Let's go slow
My father-in-law was one of the wisest men I ever knew. He earned a high school degree from Kerens High School, and then he earned a post-graduate education overseas, primarily in Italy. A non-commissioned officer in the legendary 36th Division, he learned about life in places called Monte Cassino, the Rapido River, and other now-forgotten cemeteries of WWII. After 400 days of combat and five major battles, he came home, put the war behind him, and learned how to be a welder. Typically, he was no ordinary welder. When the utility company he worked for needed someone for exceptionally difficult or dangerous jobs, they called on Bill. He was known and respected by everyone in the company, from the CEO down.
Bill could fix anything. In all the years I knew him I never saw him call a repairman. On many occasions I would help him pull a washing machine or dishwasher out into the backyard and work on it, and this indelible image of him remains in my mind: He would light a cigarette, cup it in his hand as had been his habit since foxhole days, and proceed to “study the situation.” Then he would say, “Don, we need to remember that the slower we go, the faster we will finish.” In my mind, the truth of that statement ranks right up there with the second law of thermodynamics and Murphy’s law.
My father-in-law, legendary as he was among the many who knew and loved him, never saw himself on the national stage. But today I’m thinking that we need some of his wisdom in our country. Everyone is “hot” right now, from politicians to journalists to those who impulsively start typing out responses on some social media platform. Everyone thinks their answer is the answer; that those with whom they disagree are either stupid or immoral. Our divisiveness has created an ideological chasm that almost can’t be bridged by civil conversation.
In a terrific new book titled Forged in Crisis: The Power of Courageous Leadership in Turbulent Times, Nancy Koehn describes the remarkable emotional intelligence of Abraham Lincoln. In the most difficult moments of his presidency, those times when he was tempted to lash out at his many enemies, he reminded himself to remain silent and calm, to wait for the emotional storm to pass. He was a flawed human being, haunted by melancholy and doubt, and yet his emotional discipline enabled him to steer the country through its most divisive chapter.
We have arrived at that moment when we need new role models in America.
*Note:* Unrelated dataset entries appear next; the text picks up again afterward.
Simulation summary

Q: What does r2SCAN+rVV10 give for PdGeS<sub>3</sub> (C2/m)?
A: The dE_g/dP is -99.9 meV/GPa, the calculated change in band gap per unit volumetric strain is 2.32 eV, the calculated a<sub>V</sub> (lowest direct gap) is 2.17 eV and the incompressibility K is 23.2 GPa.

Task: estimate the hybrid DFT (HSE06) result for LaAcCuO4 (I4mm).
Answer: magnitude of the largest Cu magnetic moment within atomic spheres 0.68 μB

Q: What does r2SCAN+SOC give for RbCsGeOSe<sub>2</sub> (P-1)?
A: The spin splitting of the valence band is 0.00 meV, the spin-splitting coefficient α<sub>VB</sub> is 0.00 eV Å, the spin splitting Δ<sub>CB</sub> is 0.00 meV and the conduction-band spin-splitting coefficient α is 0.00 eV Å.

Task: estimate the DFT (r2SCAN) result for YbNaF<sub>4</sub> (P1).
Answer: magnetic moment per atom 0.17 μB/atom

Q: What does hybrid DFT (HSE06) give for LiTi2(AsO4)3 (R-3c)?
A: The calculated energy gap is 4.28 eV.

Task: estimate the r2SCAN+U result for RbU(BO3)2 (R-3).
Answer: 15 component of the elastic stiffness tensor in Voigt notation -4.5 GPa

Q: What does DFT (r2SCAN) give for Sn<sub>6</sub>Ru<sub>4</sub>Sc (I-42m)?
A: The interband ε<sub>2</sub> at 3 eV is 16 and the interband ε<sub>2</sub> at 5 eV is 13.

Task: estimate the r2SCAN+rVV10 result for La2GeS (I41/amd).
Answer: lanthanum 5d density of states at the Fermi energy per eV per lanthanum atom 0.17, lanthanum 4f density of states at the Fermi energy per eV per lanthanum atom 0.042, germanium 4s density of states at the Fermi energy per eV per germanium atom 0.001, germanium 4p density of states at the Fermi energy per eV per germanium atom 0.36 and sulfur 3p density of states at the Fermi energy per eV per sulfur atom 0.024

Q: What does DFT (r2SCAN) give for Zn<sub>8</sub>Cu<sub>2</sub>Mn (P-1)?
A: The avg. Bader charge (Mn) is 0.43 e, the avg. Bader charge (Cu) is -0.23 e and the avg. Bader charge (Zn) is 0.00 e.

Q: What does DFT (r2SCAN) give for SnNbTa<sub>4</sub> (C2/m)?
A: The interband ε<sub>2</sub> at 3 eV is 19 and the interband ε<sub>2</sub> at 5 eV is 14.

Q: What does r2SCAN shifted to the HSE06 gap give for Li2YPuF8 (I-4)?
A: The ordinary refractive index at 589 nm is 1.50 and the index of refraction for c-polarized light (589 nm) is 1.52.

Q: What does r2SCAN+U give for MoBaRbF<sub>6</sub> (P-31c)?
A: The conduction-band effective mass is 0.56 m0.

Task: estimate the DFT (r2SCAN) result for Au<sub>2</sub>PtSr<sub>6</sub> (P2<sub>1</sub>/c).
Answer: shortest Sr–Pt distance 2.94 Å and shortest Sr–Au distance 3.18 Å

Q: What does DFT (r2SCAN) give for Sb2(SO4)3 (R-3c)?
A: The EFG tensor eigenvalue V<sub>zz</sub> for Sb is -26.0 ×10²¹ V/m², the (V<sub>xx</sub> − V<sub>yy</sub>)/V<sub>zz</sub> at the Sb site is 0.00, the magnitude of the Sb quadrupole coupling constant is 341 MHz, the highest zero-field quadrupole resonance frequency of the Sb nuclei is 102 MHz, the EFG tensor eigenvalue V<sub>zz</sub> for S is -3.92 ×10²¹ V/m² and the (V<sub>xx</sub> − V<sub>yy</sub>)/V<sub>zz</sub> at the S site is 0.63.

Q: What does DFT (r2SCAN) give for Co<sub>3</sub>Fe<sub>5</sub> (P4/mmm)?
A: The iron 3d density of states at the Fermi energy per eV per iron atom is 0.34 and the cobalt 3d density of states at the Fermi energy per eV per cobalt atom is 0.14.

Q: What does DFT (r2SCAN) give for TiVH4 (P4/mmm)?
A: The calculated energy gap is 0.00 eV.

Q: What does DFT (r2SCAN) give for Zn<sub>2</sub>Sc<sub>6</sub>CN (Fm-3m)?
A: The mean Sc Bader volume is 12.2 Å^3, the mean Zn Bader volume is 34.9 Å^3, the mean C Bader volume is 17.4 Å^3 and the mean N Bader volume is 14.8 Å^3.

Task: estimate the DFT (r2SCAN) result for MgAg2Sb (P4/mmm).
Answer: bulk elastic modulus 74 GPa

Task: estimate the r2SCAN+rVV10 result for Mg<sub>3</sub>Te<sub>2</sub>O<sub>6</sub>Cl<sub>2</sub> (C2/m) (remark: elastically unstable).
Answer: 11 component of the elastic stiffness tensor in Voigt notation 125 GPa, 12 component of the elastic stiffness tensor in Voigt notation 25.9 GPa, 13 component of the elastic stiffness tensor in Voigt notation 31.2 GPa, 22 component of the elastic stiffness tensor in Voigt notation 161 GPa, 23 component of the elastic stiffness tensor in Voigt notation 9.3 GPa and 33 component of the elastic stiffness tensor in Voigt notation 28.3 GPa

Task: estimate the r2SCAN+rVV10 result for C<sub>18</sub>H<sub>14</sub>N<sub>2</sub> (Pc).
Answer: E(VB) − E(VB−1) 0.02 eV

Task: estimate the r2SCAN+U+rVV10 result for MoF<sub>5</sub> (C2/m).
Answer: 11 component of the elastic stiffness tensor in Voigt notation 42.9 GPa, 12 component of the elastic stiffness tensor in Voigt notation 14.2 GPa, 13 component of the elastic stiffness tensor in Voigt notation 5.7 GPa, 22 component of the elastic stiffness tensor in Voigt notation 42.4 GPa, 23 component of the elastic stiffness tensor in Voigt notation 7.8 GPa and 33 component of the elastic stiffness tensor in Voigt notation 30.8 GPa

Task: estimate the DFT (r2SCAN) result for InCa<sub>5</sub> (P4/mmm).
Answer: volume per atom 38.1 Å3/atom

Q: What does DFT (r2SCAN) give for PtCu<sub>2</sub>Er<sub>2</sub>Ba<sub>3</sub>O<sub>10</sub> (C2/m)?
A: The formation energy is -2.44 eV per atom.

Q: What does r2SCAN+rVV10 give for MgBi3 (Imm2)?
A: The wavelength of the dip in R(λ) is 690 nm and the minimum reflectance of the dip is 68 %.

Task: estimate the DFT (r2SCAN) result for Zn<sub>3</sub>Mn<sub>4</sub>Ti<sub>2</sub>C<sub>3</sub> (C2/c).
Answer: volume per atom 12.0 Å3/atom

Task: estimate the r2SCAN+U result for CoZnLa<sub>2</sub>O<sub>6</sub> (R-3).
Answer: conduction-band effective mass 1.40 m0

Q: What does r2SCAN+rVV10 give for C<sub>8</sub>H<sub>4</sub>CuN<sub>2</sub>O<sub>4</sub> (Pnma)?
A: The number of electrons in occupied 2p states per N atom is 3.2, the mean energy of the filled nitrogen 2p states measured from the valence band edge is -6.16 eV, the number of electrons in occupied 1s states per H atom is 0.6 and the mean energy of the filled hydrogen 1s states measured from the valence band edge is -7.33 eV.

Q: What does DFT (r2SCAN) give for AgLi<sub>2</sub>Cl<sub>3</sub> (Fdd2)?
A: The effective electron mass in the a direction is 0.49 m0, the electron effective mass along the b axis is 0.51 m0 and the electron m* (∥ c) is 0.51 m0.

Q: What does DFT (r2SCAN) give for Ni<sub>9</sub>Y<sub>2</sub>Ca (R3m)?
A: The volume per atom is 14.1 Å3/atom.

Task: estimate the DFT (r2SCAN) result for NpScBaO<sub>6</sub> (P-31c).
Answer: E(VB) − E(VB−1) 0.00 eV

Q: What does DFT (r2SCAN) give for BiPd<sub>14</sub>Mn (P4/mmm)?
A: The magnitude of the Bi quadrupole coupling constant is 57.3 MHz and the highest zero-field quadrupole resonance frequency of the Bi nuclei is 9.54 MHz.

Task: estimate the DFT (r2SCAN) result for Au<sub>2</sub>Cu<sub>3</sub>Si (Cm).
Answer: plasma frequency ω<sub>p</sub> 6.49 eV, Fermi velocity v<sub>F</sub> (rms) 9.01 ×10⁵ m/s, ρλ 11.0 ×10⁻¹⁶ Ω m², ω<sub>p</sub>,min 5.85 eV, maximum plasma frequency 7.11 eV and resistivity × MFP along the best axis 9.53 ×10⁻¹⁶ Ω m²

Perhaps we need to listen less to the pundits and politicians, and more to those whose wisdom was forged in places where hot tempers or poor judgment could be the difference between life and death. Maybe we need to “study the situation” more, and debate less. Bill would get a chuckle out of this, but I’m thinking that he and Lincoln would have been of one mind. The slower we go the faster we will recover the remarkable ideals that have historically bound us together as one nation.